## TASK DETAILS
Going by the article on integrated lists, explain in one or two sentences why postal mail, web banner advertising and e-mail all have a place in the marketing mix.
SELECTED EXCERPT Block Start
Hitmetrix - User behavior analytics & recording

The Benefits of the Integrated List

Marketers are always looking for a new edge. It can be getting your package into the mail earlier than your competition. It can be a new type of see-through envelope, or it can be exploring the benefits of a new channel for your direct marketing efforts.

Over the last decade we have seen some of the most rapid changes in direct marketing that have ever taken place. In postal direct mail the speed and efficiencies of personalization and targeting have elevated the entire scope of what consumers or businesses receive in the mail daily, and of course yielded a better return on investment.

During the same time period, the Internet has opened up new ways to reach our markets; and while I still believe that Web-based banner advertising can be effective as a direct marketing tool, the killer app is definitely e-mail.

The binding theme that makes all of the above mediums of direct marketing is that they are all measurable, and therefore, they all have a place in the marketing mix.

E-mail comes in several forms: text-based, html-based and sometimes a combination. Depending on the message, the offer and the audience, one version can be more effective than the other.

Recently there has been a new development, a crossing of mediums or an integration of mediums. Lists have appeared on the market of sufficient quantity, demographics and other variables that possess both postal addresses and e-mail addresses. Some of these lists carry phone numbers as well. These integrated lists open a whole new world to the direct marketer.

Demographics and targetability beyond the actual vertical list that the name resides in can now be attached through the postal address, and the efficiencies and cost reductions of e-mail can be used for marketing efforts.

More important, results can be analyzed within hours rather than weeks of deploying a marketing effort. All of the benefits of e-mail marketing are now available with all the attributes and experience of the postal world.

There is even more to learn from these integrated names. An example that I believe will rapidly become a psychographic rather than a demographic is the type of Internet service provider that the person may be using on the consumer level. An AOL user, [email protected] is not using a DSL line at home regardless of his affluence. Will that availability mean anything in the marketing of electronics? It needs to be tested. Obviously the slower speeds of the dial up line do not seem to bother this person or it may mean that he or she is an infrequent Internet user, and the postal address may become the better medium for reaching this person.
SELECTED EXCERPT Block End
DATA SHOWN Block Start
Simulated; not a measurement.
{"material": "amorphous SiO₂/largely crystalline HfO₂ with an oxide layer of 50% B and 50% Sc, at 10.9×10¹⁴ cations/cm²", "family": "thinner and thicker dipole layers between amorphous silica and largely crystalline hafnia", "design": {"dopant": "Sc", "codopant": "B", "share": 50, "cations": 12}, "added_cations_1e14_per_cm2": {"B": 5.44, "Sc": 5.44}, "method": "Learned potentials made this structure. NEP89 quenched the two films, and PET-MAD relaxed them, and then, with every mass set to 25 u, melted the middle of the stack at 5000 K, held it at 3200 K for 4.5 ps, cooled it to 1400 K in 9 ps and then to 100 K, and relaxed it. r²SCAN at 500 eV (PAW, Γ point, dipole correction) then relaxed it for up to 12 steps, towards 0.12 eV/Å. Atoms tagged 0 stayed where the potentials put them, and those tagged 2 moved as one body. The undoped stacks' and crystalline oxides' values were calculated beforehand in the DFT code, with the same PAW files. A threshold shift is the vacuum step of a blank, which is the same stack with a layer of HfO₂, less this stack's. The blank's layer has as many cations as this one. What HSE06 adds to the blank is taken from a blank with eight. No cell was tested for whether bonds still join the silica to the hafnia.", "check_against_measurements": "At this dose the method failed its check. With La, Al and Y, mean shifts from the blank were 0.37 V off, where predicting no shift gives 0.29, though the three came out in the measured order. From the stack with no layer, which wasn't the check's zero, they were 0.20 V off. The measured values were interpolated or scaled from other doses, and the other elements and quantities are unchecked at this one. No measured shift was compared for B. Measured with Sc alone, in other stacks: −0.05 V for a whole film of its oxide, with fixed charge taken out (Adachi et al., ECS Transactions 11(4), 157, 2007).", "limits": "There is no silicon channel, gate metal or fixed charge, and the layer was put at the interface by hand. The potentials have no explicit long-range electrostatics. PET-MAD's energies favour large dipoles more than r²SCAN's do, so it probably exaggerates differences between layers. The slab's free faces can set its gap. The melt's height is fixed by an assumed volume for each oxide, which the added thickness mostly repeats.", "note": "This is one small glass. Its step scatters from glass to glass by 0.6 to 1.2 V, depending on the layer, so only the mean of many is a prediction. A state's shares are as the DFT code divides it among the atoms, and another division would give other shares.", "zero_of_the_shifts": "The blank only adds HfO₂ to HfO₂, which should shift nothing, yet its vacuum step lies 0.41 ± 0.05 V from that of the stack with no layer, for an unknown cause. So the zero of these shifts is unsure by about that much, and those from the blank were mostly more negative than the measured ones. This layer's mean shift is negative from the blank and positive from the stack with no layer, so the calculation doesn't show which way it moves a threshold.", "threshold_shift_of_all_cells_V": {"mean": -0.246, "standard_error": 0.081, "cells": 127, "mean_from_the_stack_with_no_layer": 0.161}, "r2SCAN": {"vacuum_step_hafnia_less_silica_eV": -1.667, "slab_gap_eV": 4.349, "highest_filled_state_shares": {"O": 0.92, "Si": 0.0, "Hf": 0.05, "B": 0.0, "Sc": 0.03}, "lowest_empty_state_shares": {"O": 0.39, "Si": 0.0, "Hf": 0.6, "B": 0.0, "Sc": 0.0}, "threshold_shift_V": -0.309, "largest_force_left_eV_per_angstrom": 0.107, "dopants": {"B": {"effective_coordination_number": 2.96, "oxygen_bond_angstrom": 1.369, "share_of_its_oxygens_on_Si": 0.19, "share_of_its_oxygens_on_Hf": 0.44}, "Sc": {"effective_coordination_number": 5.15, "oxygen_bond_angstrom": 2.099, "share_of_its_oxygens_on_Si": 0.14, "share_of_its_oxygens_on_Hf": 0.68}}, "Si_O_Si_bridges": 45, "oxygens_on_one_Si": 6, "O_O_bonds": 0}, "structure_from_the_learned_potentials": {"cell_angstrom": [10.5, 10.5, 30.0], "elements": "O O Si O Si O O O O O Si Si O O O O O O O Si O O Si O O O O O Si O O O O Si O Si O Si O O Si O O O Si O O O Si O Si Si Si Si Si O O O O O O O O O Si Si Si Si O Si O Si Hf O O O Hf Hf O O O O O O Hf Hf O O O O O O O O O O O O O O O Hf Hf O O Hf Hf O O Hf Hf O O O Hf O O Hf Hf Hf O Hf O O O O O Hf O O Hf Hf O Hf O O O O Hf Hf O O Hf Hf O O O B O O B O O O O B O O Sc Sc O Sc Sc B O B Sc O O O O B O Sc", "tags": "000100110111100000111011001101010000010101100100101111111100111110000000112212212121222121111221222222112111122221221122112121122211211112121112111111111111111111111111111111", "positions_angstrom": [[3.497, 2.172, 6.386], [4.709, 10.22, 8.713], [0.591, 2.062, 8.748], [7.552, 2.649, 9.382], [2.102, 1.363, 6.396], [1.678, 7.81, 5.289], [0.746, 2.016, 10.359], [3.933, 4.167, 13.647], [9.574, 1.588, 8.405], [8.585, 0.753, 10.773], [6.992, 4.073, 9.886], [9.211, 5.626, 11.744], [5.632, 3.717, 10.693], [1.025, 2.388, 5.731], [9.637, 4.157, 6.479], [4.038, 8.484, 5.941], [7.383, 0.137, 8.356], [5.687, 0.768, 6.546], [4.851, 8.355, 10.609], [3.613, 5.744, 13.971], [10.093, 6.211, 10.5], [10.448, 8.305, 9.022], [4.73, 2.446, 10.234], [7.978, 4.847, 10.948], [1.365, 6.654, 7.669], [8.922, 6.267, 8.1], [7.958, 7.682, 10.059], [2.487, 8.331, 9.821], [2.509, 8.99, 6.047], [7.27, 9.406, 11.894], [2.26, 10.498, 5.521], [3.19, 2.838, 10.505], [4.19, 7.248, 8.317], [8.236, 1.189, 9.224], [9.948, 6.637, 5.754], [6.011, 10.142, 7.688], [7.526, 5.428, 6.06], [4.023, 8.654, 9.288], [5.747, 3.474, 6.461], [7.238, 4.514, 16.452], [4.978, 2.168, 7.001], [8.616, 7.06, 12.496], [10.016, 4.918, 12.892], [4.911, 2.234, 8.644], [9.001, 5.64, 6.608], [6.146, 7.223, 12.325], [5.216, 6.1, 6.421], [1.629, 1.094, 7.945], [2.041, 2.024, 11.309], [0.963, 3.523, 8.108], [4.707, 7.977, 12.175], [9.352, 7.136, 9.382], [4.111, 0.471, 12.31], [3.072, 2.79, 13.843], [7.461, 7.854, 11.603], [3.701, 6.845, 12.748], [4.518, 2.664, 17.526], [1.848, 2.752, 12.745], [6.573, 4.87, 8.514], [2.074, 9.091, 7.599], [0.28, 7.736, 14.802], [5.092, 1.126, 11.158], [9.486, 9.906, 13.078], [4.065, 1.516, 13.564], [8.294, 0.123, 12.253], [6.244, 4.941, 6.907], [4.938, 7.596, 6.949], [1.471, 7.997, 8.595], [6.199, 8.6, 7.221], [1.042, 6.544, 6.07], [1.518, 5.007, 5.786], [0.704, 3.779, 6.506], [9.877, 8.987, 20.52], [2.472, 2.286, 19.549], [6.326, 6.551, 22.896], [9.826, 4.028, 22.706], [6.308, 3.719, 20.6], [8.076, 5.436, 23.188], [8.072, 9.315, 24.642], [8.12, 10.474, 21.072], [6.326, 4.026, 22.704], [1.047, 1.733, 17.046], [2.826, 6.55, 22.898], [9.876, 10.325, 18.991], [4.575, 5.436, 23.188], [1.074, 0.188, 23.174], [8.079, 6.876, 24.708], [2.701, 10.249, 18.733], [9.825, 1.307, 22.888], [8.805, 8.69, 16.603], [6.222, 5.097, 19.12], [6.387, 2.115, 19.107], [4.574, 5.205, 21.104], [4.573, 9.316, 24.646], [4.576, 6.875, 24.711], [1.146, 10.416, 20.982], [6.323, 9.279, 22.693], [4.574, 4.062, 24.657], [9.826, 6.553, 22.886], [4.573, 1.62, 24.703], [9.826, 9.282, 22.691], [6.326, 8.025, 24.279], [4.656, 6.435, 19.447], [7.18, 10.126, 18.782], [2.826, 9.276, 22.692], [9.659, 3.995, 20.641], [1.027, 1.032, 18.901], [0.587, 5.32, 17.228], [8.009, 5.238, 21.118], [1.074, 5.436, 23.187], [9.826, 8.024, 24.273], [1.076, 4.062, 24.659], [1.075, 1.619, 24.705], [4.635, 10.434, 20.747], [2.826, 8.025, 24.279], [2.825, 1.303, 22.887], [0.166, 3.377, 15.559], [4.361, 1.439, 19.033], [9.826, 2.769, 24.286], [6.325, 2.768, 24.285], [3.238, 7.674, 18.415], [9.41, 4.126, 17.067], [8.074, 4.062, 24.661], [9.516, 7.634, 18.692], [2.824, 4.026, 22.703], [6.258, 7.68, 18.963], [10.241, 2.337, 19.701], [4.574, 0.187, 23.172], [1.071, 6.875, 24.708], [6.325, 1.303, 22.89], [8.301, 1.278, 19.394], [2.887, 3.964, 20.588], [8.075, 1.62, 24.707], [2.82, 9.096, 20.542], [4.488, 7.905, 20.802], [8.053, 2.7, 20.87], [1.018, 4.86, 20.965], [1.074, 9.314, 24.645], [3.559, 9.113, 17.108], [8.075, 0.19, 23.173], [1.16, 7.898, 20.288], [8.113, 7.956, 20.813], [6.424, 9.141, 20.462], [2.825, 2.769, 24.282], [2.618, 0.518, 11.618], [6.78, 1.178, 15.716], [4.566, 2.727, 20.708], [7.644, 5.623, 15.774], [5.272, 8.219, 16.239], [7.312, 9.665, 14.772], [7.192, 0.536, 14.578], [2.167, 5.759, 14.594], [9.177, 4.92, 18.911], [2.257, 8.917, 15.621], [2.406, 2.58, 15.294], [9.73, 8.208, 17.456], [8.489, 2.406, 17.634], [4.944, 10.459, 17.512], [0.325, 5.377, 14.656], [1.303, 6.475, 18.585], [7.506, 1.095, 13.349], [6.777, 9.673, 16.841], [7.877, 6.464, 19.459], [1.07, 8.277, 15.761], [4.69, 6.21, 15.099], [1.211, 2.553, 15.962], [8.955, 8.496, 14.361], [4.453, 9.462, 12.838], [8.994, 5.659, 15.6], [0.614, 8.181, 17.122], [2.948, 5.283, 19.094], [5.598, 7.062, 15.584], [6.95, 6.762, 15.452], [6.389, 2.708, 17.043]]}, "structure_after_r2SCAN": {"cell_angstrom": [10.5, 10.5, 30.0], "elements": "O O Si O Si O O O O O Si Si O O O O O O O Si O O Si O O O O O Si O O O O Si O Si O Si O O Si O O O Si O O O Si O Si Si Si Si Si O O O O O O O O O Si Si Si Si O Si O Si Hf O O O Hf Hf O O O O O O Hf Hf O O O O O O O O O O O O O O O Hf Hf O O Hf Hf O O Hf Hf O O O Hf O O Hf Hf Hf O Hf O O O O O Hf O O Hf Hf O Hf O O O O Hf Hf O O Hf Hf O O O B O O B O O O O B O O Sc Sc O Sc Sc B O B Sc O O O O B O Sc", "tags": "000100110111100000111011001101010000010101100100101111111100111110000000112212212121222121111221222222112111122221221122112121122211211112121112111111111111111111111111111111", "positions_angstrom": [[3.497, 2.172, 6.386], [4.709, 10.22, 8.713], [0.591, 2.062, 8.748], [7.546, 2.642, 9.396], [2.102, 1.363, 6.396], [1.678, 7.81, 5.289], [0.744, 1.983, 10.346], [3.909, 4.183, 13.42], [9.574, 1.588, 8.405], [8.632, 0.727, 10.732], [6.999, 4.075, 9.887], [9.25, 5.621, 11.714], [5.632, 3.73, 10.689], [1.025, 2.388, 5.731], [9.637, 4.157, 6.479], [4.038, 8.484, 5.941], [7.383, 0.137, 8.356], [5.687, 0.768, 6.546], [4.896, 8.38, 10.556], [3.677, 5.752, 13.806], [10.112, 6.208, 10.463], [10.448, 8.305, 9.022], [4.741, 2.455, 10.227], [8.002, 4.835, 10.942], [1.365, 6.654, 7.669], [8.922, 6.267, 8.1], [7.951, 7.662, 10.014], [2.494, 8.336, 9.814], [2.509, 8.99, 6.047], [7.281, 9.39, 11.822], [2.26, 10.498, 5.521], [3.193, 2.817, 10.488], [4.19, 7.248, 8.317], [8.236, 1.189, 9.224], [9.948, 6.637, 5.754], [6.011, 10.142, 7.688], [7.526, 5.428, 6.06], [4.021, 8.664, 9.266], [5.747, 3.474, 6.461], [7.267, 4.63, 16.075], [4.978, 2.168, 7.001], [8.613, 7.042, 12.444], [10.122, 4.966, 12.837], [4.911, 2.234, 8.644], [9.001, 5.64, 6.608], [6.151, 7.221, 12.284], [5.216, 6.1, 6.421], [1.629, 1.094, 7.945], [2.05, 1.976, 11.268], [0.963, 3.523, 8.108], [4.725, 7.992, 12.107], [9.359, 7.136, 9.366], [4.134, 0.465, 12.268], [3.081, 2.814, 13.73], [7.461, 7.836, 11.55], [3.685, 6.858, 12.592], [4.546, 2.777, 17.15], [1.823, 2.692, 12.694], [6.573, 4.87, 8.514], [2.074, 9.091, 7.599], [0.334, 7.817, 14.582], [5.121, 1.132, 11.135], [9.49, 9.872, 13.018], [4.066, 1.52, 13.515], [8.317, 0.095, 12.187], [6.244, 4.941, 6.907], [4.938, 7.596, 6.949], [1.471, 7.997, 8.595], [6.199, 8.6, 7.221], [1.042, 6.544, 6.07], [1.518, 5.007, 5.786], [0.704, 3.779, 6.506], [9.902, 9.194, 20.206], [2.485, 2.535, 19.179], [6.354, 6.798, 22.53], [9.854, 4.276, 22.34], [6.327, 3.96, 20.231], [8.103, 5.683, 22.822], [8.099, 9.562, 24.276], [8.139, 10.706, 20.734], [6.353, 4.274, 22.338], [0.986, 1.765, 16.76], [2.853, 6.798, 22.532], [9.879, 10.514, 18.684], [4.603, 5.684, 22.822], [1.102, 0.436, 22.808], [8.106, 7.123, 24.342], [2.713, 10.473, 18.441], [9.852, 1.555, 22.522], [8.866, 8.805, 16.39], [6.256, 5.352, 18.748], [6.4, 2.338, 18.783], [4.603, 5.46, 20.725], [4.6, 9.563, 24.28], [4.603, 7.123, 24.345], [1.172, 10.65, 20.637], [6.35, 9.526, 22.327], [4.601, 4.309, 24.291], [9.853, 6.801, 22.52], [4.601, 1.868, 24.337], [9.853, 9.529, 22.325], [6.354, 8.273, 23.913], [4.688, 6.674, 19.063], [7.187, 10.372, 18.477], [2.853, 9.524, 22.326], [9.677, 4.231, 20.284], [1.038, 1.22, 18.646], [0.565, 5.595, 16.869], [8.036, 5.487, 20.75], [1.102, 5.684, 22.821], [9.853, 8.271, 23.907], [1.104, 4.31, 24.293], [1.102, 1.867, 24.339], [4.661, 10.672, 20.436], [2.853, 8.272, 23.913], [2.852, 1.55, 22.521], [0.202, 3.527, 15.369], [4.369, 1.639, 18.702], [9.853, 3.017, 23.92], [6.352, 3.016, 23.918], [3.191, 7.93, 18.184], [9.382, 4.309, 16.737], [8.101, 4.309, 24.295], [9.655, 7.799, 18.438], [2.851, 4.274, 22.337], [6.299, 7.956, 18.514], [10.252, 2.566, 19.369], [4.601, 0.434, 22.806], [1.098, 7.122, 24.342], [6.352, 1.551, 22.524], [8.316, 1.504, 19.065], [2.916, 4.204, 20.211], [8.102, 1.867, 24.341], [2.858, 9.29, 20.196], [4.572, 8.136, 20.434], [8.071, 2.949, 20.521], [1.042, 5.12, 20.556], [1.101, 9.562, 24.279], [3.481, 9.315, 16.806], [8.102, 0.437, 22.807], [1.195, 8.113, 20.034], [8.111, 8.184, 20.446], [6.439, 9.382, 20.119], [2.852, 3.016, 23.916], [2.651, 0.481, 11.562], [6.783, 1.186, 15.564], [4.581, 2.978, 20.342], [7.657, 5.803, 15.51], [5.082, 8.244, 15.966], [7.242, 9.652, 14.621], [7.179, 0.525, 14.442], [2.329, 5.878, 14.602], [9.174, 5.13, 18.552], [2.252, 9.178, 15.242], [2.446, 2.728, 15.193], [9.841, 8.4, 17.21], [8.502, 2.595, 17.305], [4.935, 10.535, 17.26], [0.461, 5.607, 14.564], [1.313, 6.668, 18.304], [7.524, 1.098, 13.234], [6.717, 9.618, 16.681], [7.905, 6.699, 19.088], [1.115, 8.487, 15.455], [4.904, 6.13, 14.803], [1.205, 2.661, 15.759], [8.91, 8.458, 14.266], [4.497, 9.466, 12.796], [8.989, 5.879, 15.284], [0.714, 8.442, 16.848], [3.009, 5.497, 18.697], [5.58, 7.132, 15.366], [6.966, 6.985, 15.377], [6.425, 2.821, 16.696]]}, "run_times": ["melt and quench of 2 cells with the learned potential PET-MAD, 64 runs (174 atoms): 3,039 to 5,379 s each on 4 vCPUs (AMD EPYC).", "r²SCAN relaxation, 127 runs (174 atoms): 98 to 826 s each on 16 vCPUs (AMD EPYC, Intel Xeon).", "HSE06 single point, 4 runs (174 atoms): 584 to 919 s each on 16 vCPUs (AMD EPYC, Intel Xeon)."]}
DATA SHOWN Block End
## RESPONSE TO THIS EXERCISE
All of these direct marketing mediums are measurable. That shared trait is what gives each of them a place in the marketing mix.